Determining payment due dates
FAR 32.904 sets clear, enforceable payment due dates for various contract types to ensure prompt contractor payment and minimize interest penalties for late payments.
Overview
FAR 32.904 establishes the rules for determining payment due dates on government contracts, ensuring timely payments to contractors while allowing the government sufficient time for administrative processes. The section provides detailed guidance for various contract types, including standard supply/service contracts, architect-engineer contracts, construction contracts, cost-reimbursement contracts for services, and contracts for perishable food items. It also addresses procedures for mixed invoices and the calculation of interest penalties for late payments.
Key Rules
- General Rule for Payment Due Dates
- Payment is generally due the later of 30 days after the designated billing office receives a proper invoice or 30 days after government acceptance of supplies/services, with exceptions for certain contract types and items.
- Special Rules for Contract Types
- Architect-engineer contracts, construction contracts, cost-reimbursement contracts for services, and contracts for perishable food items have specific due date rules, often shorter than the standard 30 days.
- Constructive Acceptance
- For interest penalty purposes, acceptance is deemed to occur on the 7th day after delivery/performance unless there is a dispute, but this does not compel early acceptance or payment.

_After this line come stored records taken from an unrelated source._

Compound	Space group	Case	Functional	Result
SrPdIn2	Cmcm	spin-orbit: if heavy	r2SCAN	electrical resistivity due to phonon scattering at 300 K in the direction of highest conductivity (r²SCAN plus any spin-orbit coupling correction) 16.34 μΩ cm; r2SCAN electrical resistivity anisotropy ratio (max/min, including any SOC correction) 1.73; Ziman resistivity ρe-ph at T = 77 K (r²SCAN plus SOC correction, if any) 4.50 μΩ cm; d ln ρe-ph/dT at T = 300 K (r2SCAN, SOC-corrected where applicable) 0.344 % per K; Drude momentum relaxation time of electrons at 300 K in r2SCAN, with any spin-orbit coupling correction included 11.9 fs; Drude plasma energy at the r2SCAN level, with any correction for the spin-orbit interaction 4.39 eV
MgIn5S8	F-43m	-	r2SCAN	electrical resistivity due to phonon scattering at 300 K in the direction of highest conductivity (r²SCAN plus any spin-orbit coupling correction) 97.12 μΩ cm
Rh6Zn5Ga	C2/m	spin-orbit: if heavy	r2SCAN	electrical resistivity due to phonon scattering at 300 K in the direction of highest conductivity (r²SCAN plus any spin-orbit coupling correction) 4.37 μΩ cm; r2SCAN electrical resistivity anisotropy ratio (max/min, including any SOC correction) 1.07; Ziman resistivity ρe-ph at T = 77 K (r²SCAN plus SOC correction, if any) 0.75 μΩ cm; d ln ρe-ph/dT at T = 300 K (r2SCAN, SOC-corrected where applicable) 0.357 % per K; τ_Drude(300 K) 25.4 fs; unscreened plasma frequency ωp from the r²SCAN functional 6.54 eV
Ba5ScO6	C2/m	-	r2SCAN	electrical resistivity due to phonon scattering at 300 K in the direction of highest conductivity (r²SCAN plus any spin-orbit coupling correction) 42.32 μΩ cm
Y5Al2O2	Imma	-	r2SCAN	electrical resistivity due to phonon scattering at 300 K in the direction of highest conductivity (r²SCAN plus any spin-orbit coupling correction) 86.27 μΩ cm
Sc4TiN5	C2/m	spin-orbit: if heavy	r2SCAN	electrical resistivity due to phonon scattering at 300 K in the direction of highest conductivity (r²SCAN plus any spin-orbit coupling correction) 16.79 μΩ cm; r2SCAN electrical resistivity anisotropy ratio (max/min, including any SOC correction) 1.35; Ziman resistivity ρe-ph at T = 77 K (r²SCAN plus SOC correction, if any) 0.87 μΩ cm; phonon-limited TCR at 300 K 0.501 % per K; Drude momentum relaxation time of electrons at 300 K in r2SCAN, with any spin-orbit coupling correction included 17.2 fs; Drude plasma energy at the r2SCAN level, with any correction for the spin-orbit interaction 3.91 eV
MgSc2S3	Immm	spin-orbit: if heavy	r2SCAN	electrical resistivity due to phonon scattering at 300 K in the direction of highest conductivity (r²SCAN plus any spin-orbit coupling correction) 27.57 μΩ cm; r2SCAN electrical resistivity anisotropy ratio (max/min, including any SOC correction) 3.11; Ziman resistivity ρe-ph at T = 77 K (r²SCAN plus SOC correction, if any) 5.83 μΩ cm; phonon-limited TCR at 300 K 0.367 % per K; Drude momentum relaxation time of electrons at 300 K in r2SCAN, with any spin-orbit coupling correction included 6.4 fs; Drude plasma energy at the r2SCAN level, with any correction for the spin-orbit interaction 4.39 eV
TiMo	Cmmm	-	r2SCAN	electrical resistivity due to phonon scattering at 300 K in the direction of highest conductivity (r²SCAN plus any spin-orbit coupling correction) 18.57 μΩ cm
Sc2ZnGe2	P4/mbm	-	r2SCAN	electrical resistivity due to phonon scattering at 300 K in the direction of highest conductivity (r²SCAN plus any spin-orbit coupling correction) 36.94 μΩ cm
NdAl2Ge2	P-3m1	-	r2SCAN	electrical resistivity due to phonon scattering at 300 K in the direction of highest conductivity (r²SCAN plus any spin-orbit coupling correction) 14.42 μΩ cm
ordered YMg0.5Zn1.5	P-3m1	spin-orbit: if heavy	r2SCAN	electrical resistivity due to phonon scattering at 300 K in the direction of highest conductivity (r²SCAN plus any spin-orbit coupling correction) 33.23 μΩ cm; r2SCAN electrical resistivity anisotropy ratio (max/min, including any SOC correction) 1.03; Ziman resistivity ρe-ph at T = 77 K (r²SCAN plus SOC correction, if any) 6.53 μΩ cm; d ln ρe-ph/dT at T = 300 K (r2SCAN, SOC-corrected where applicable) 0.350 % per K; Drude momentum relaxation time of electrons at 300 K in r2SCAN, with any spin-orbit coupling correction included 6.7 fs; Drude plasma energy at the r2SCAN level, with any correction for the spin-orbit interaction 4.65 eV
Sc5Si3	P63/mcm	-	r2SCAN	electrical resistivity due to phonon scattering at 300 K in the direction of highest conductivity (r²SCAN plus any spin-orbit coupling correction) 88.65 μΩ cm
Rh7Pd	Fm-3m	-	r2SCAN	electrical resistivity due to phonon scattering at 300 K in the direction of highest conductivity (r²SCAN plus any spin-orbit coupling correction) 8.69 μΩ cm
Sc5Ti3N8	R-3m	-	r2SCAN	electrical resistivity due to phonon scattering at 300 K in the direction of highest conductivity (r²SCAN plus any spin-orbit coupling correction) 15.05 μΩ cm
ScSe	P63/mmc	-	r2SCAN	electrical resistivity due to phonon scattering at 300 K in the direction of highest conductivity (r²SCAN plus any spin-orbit coupling correction) 23.27 μΩ cm
ScZr3N4	Pm-3m	-	r2SCAN	electrical resistivity due to phonon scattering at 300 K in the direction of highest conductivity (r²SCAN plus any spin-orbit coupling correction) 12.72 μΩ cm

- Documentation and Justification
- Any extension of constructive acceptance or payment periods must be justified and documented in the contract file.
- Handling Mixed Invoices
- Agencies may pay mixed invoices on the earliest due date or split payments according to item due dates.
Responsibilities
- Contracting Officers: Must specify and document payment due dates, justify any extensions, ensure proper invoice receipt, and follow special rules for contract types and perishable items.

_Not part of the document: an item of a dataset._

Calculated properties

According to r²SCAN+rVV10, double perovskite Ca2MgTeO6 has a volume of 12 Å³ per atom. At the r²SCAN level, orthorhombic NiPt2Zn (No. 65) shows a bulk modulus of 213 GPa. According to HSE06, as a correction to r²SCAN+rVV10, the gamma-lithium thiophosphate (010) surface has an ionisation energy by HSE06 of 6.73 eV and an electron affinity by HSE06 of 2.82 eV. At the r²SCAN level, orthorhombic TiVP (No. 62) shows a shear modulus of 126 GPa and a Young's modulus of 311 GPa. According to r²SCAN, the half-Heusler TiRhSn (210) surface has a work function of 4.4 eV. According to PET-MAD, on structures that it relaxed and DFT didn't, the (010) surface of CaIrO3 (Pnma) (remark: on the O side of (010), O next to Ir, H to Ir and O) has a barrier to splitting adsorbed H2O by a learned potential, which relaxed the structures of 0.29 eV and a transition-state energy for splitting H2O by a learned potential, which relaxed the structures of -1.03 eV. At the r²SCAN level, tetragonal Mn3Pd12Ga (No. 123) (remark: the magnetic order is undecided) shows a net magnetic moment of 0.9 μB per atom. At the r²SCAN level, the (101) surface of Al2CS (I-42d) (remark: may be polar) shows a surface energy of 1.8 J/m². At the GGA-PBEsol level, D023 HfAl3 (I4/mmm) shows a bulk modulus of 111 GPa. According to band alignment (HSE06, as a correction to r²SCAN+rVV10), a (20-1)-oriented surface of monoclinic La2O2(SO4) (lanthanum oxysulfate) (No. 15) has a limiting barrier from rutile TiO2 by HSE06 of -1.12 eV, a barrier for holes from rutile TiO2 by HSE06 of -1.12 eV and a barrier for electrons from rutile TiO2 by HSE06 at the most stable face of 4.51 eV. According to r²SCAN, cubic Na2Sn2Se3 (No. 199) has a net magnetic moment of 0.0 μB per atom. According to r²SCAN, monoclinic double perovskite Sr2MnTeO6 has a shear modulus of 62 GPa and a Young's modulus of 162 GPa. According to r²SCAN+D4, Ag4Ta7(AsF6)F42 (P1) has a formation energy of -3.0 eV per atom. According to r²SCAN+rVV10, orthorhombic Eu2Te5 (No. 63) has a density of 7.18 g/cm³, an energy above competing phases of 21 meV/atom, a cohesive energy of 3.60 eV/atom and a states at Fermi level of 1.03 per eV per atom. According to r²SCAN, G-phase Hf6Co16Ge7 has an elongation of the equilibrium shape of 1, a flatness of the equilibrium shape of 1, a mean surface energy of the equilibrium shape of 2.139 J/m², a formation energy of a 5 nm particle of -0.168 eV per atom and a sphericity of the equilibrium shape of 0.96. At the r²SCAN+U+rVV10 level, the orthorhombic CoPt3O6 (021) surface (No. 65) shows an ionization potential of 6.0 eV. At the r²SCAN level, alpha-tantalum hemicarbide shows an elongation of the equilibrium shape of 1.01, a flatness of the equilibrium shape of 1, a share of the equilibrium shape on its main form of face of 75 %, a mean surface energy of the equilibrium shape of 2.85 J/m², a formation energy of a 5 nm particle of -0.363 eV per atom and a sphericity of the equilibrium shape of 0.88. According to HSE, beta-strontium orthosilicate (No. 14) has a volume of 14 Å³ per atom. According to r²SCAN, trigonal Hf20RhAg3Sn12 (No. 162) has a density of 11.96 g/cm³, an energy above competing phases of 33 meV/atom, a cohesive energy of 5.43 eV/atom and a states at Fermi level of 0.63 per eV per atom. At the r²SCAN level, the (11-1) surface of LuBiO4 (P2/c) shows an ionization potential of 6.2 eV. According to r²SCAN, the (110) surface of half-Heusler LiMgSb (F-43m) has a surface energy of 0.6 J/m². According to HSE, cubic zirconium(IV) nitride has a calculated least direct gap of 1.56 eV, a calculated band gap with spin-orbit coupling of 1.52 eV, a density of 7.16 g/cm³ and an energy above competing phases of 58 meV/atom. Experiment gives it a band gap of 1.6 eV (cubic (c-Zr3N4)) and a density of 7.15 g/cm³ (cubic (c-Zr3N4)). At the RPA on RPBE's orbitals, for r²SCAN's lowest face level, hexagonal LaPd2Ga3 (No. 191) shows a surface energy by the RPA of 1.36 J/m². According to HSE, rhombohedral Al3O3N (No. 166) has a net magnetic moment of 0.0 μB per atom.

- Contractors: Must submit proper invoices/payment requests and comply with certification requirements, especially for construction contracts.

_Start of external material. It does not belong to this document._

Simulation summary

When trigonal RaTlBi intermetallic (space group P3m1) is calculated with r2SCAN+rVV10, the ab-plane effective electron mass is 0.23 m0 and the m_e* along c is 0.73 m0. When tetragonal Sc2Ti2O5S2 (space group I4/mmm) is calculated with r²SCAN, the ab-plane effective electron mass is 0.64 m0. When KInP2S7 (space group C2) is calculated with r2SCAN+rVV10, the electron effective mass at 8° from [101] is 1.4 m0, the electron effective mass along the b axis is 1.6 m0 and the conduction-band effective mass at 22° from the c axis is 6.8 m0. When RbTlSe2 (space group I4/mcm) is calculated with r2SCAN+rVV10, the ab-plane effective electron mass is 0.61 m0 and the m_e* along c is 0.22 m0. We ran r2SCAN+rVV10 on triclinic C6H14Cl2N2O2Zn (space group P-1) and found that its electron effective mass at 4° from the a axis is 4.5 m0, its conduction-band effective mass at 4° from the normal to the (001) plane is 15 m0 and its effective electron mass at 3° to the b* axis is 41 m0. When orthorhombic GaSeCl (space group Pnnm) is calculated with r2SCAN+rVV10, the m_e* along c is 0.20 m0, the electron effective mass m_e* along the a direction is 0.40 m0 and the electron effective mass along the b axis is 0.54 m0. When orthorhombic K2Ag2SiS4 (space group Fddd) is calculated with r²SCAN, the electron effective mass m_e* along the a direction is 0.28 m0, the m_e* along c is 0.37 m0 and the electron effective mass along the b axis is 0.41 m0. When Na2TbHoS4 (space group P2/m) is calculated with r²SCAN, the electron effective mass at 4° from the a axis is 0.50 m0, the electron effective mass along the b axis is 0.51 m0 and the conduction-band effective mass at 4° from the normal to the (001) plane is 0.74 m0. When RbNH2SO3 (space group Pbca) is calculated with r²SCAN, the electron effective mass m_e* along the a direction is 0.51 m0, the electron effective mass along the b axis is 0.51 m0 and the m_e* along c is 0.52 m0. When Na2LiCuF6 (space group P21/c) is calculated with r²SCAN, the electron effective mass at 4° from the a axis is 18 m0 and the conduction-band effective mass at 4° from the normal to the (001) plane is 25 m0. We ran r2SCAN+rVV10 on triclinic C2S7Cl6 (space group P-1) and found that its electron effective mass at 17° from [1−10] is 1.6 m0, its electron effective mass at 18° from [110] is 4.6 m0 and its m_e* (⊥ ab) is 29 m0. We ran r²SCAN on monoclinic K2(SH)(SeH) (space group Pm) and found that its electron effective mass at 19° from [10−1] is 0.37 m0, its electron effective mass along the b axis is 0.40 m0 and its electron effective mass at 5° from [101] is 0.51 m0. When Cs2RhCl2F4 (space group I4/mmm) is calculated with r²SCAN, the m_e* along c is 39 m0. We ran r2SCAN+rVV10 on triclinic C9H11FN2O3 (space group P-1) and found that its conduction-band effective mass at 14° from the c axis is 0.95 m0 and its electron effective mass at 5° from the a axis is 10 m0. We ran r2SCAN+rVV10 on orthorhombic K3TaPo2Se2 (space group Fmm2) and found that its electron effective mass along the b axis is 0.58 m0, its electron effective mass m_e* along the a direction is 1.4 m0 and its m_e* along c is 2.3 m0. We ran r2SCAN+rVV10 on triclinic C10H10O5Pb (space group P-1) and found that its electron effective mass at 16° from [110] is 1.2 m0, its conduction-band effective mass at 15° from the normal to the (001) plane is 2.1 m0 and its electron effective mass at 17° from [1−10] is 2.4 m0. We ran r²SCAN on SrAgScSe2S (space group Cmcm) and found that its electron effective mass m_e* along the a direction is 0.48 m0, its electron effective mass along the b axis is 1.3 m0 and its m_e* along c is 1.8 m0. We ran r²SCAN on monoclinic AgCmS2 (space group P21/c) and found that its electron effective mass along the b axis is 0.42 m0, its electron effective mass at 11° from the a axis is 0.46 m0 and its conduction-band effective mass at 11° from the normal to the (001) plane is 1.2 m0. When rhombohedral rubidium rhenium fluoride RbReF6 (space group R-3m) is calculated with r²SCAN, the ab-plane effective electron mass is 8.6 m0 and the m_e* along c is 10 m0. We ran r²SCAN on Li2Y2NpS6 (space group C2/m) and found that its electron effective mass along the b axis is 1.9 m0 and its electron effective mass m_e* along the a direction is 8.2 m0. We ran r2SCAN+rVV10 on triclinic C13H15BrNO5Re (space group P-1) and found that its electron effective mass at 20° from [110] is 8.1 m0, its electron effective mass at 15° from [1−10] is 12 m0 and its conduction-band effective mass at 21° from the c axis is 36 m0. When PbLaO2Cl (space group P21/m) is calculated with r²SCAN, the electron effective mass along the b axis is 0.62 m0, the conduction-band effective mass at 4° from the c axis is 0.87 m0 and the effective mass of electrons at an angle of 4° to the normal of the (100) plane is 4.4 m0. When monoclinic Na2CdSi2S6 (space group Cc) is calculated with r²SCAN, the effective mass of electrons at an angle of 13° to the normal of the (100) plane is 0.46 m0, the electron effective mass along the b axis is 0.63 m0 and the conduction-band effective mass at 13° from the c axis is 0.76 m0. When trigonal indium vanadium molybdenum oxide InVMo2O8 (space group P-3m1) is calculated with r2SCAN+U, the ab-plane effective electron mass is 15 m0.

- Agencies: Must process payments timely, annotate invoice receipt dates, and calculate/apply interest penalties as required.
Practical Implications
- This section ensures contractors are paid promptly and interest penalties are applied for late payments, reducing financial risk for contractors and promoting government accountability. Delays in invoice processing or acceptance can trigger interest penalties, so both contractors and agencies must adhere to documentation and procedural requirements. Special attention is needed for contracts involving perishable goods, construction, or architect-engineer services due to their unique payment timelines.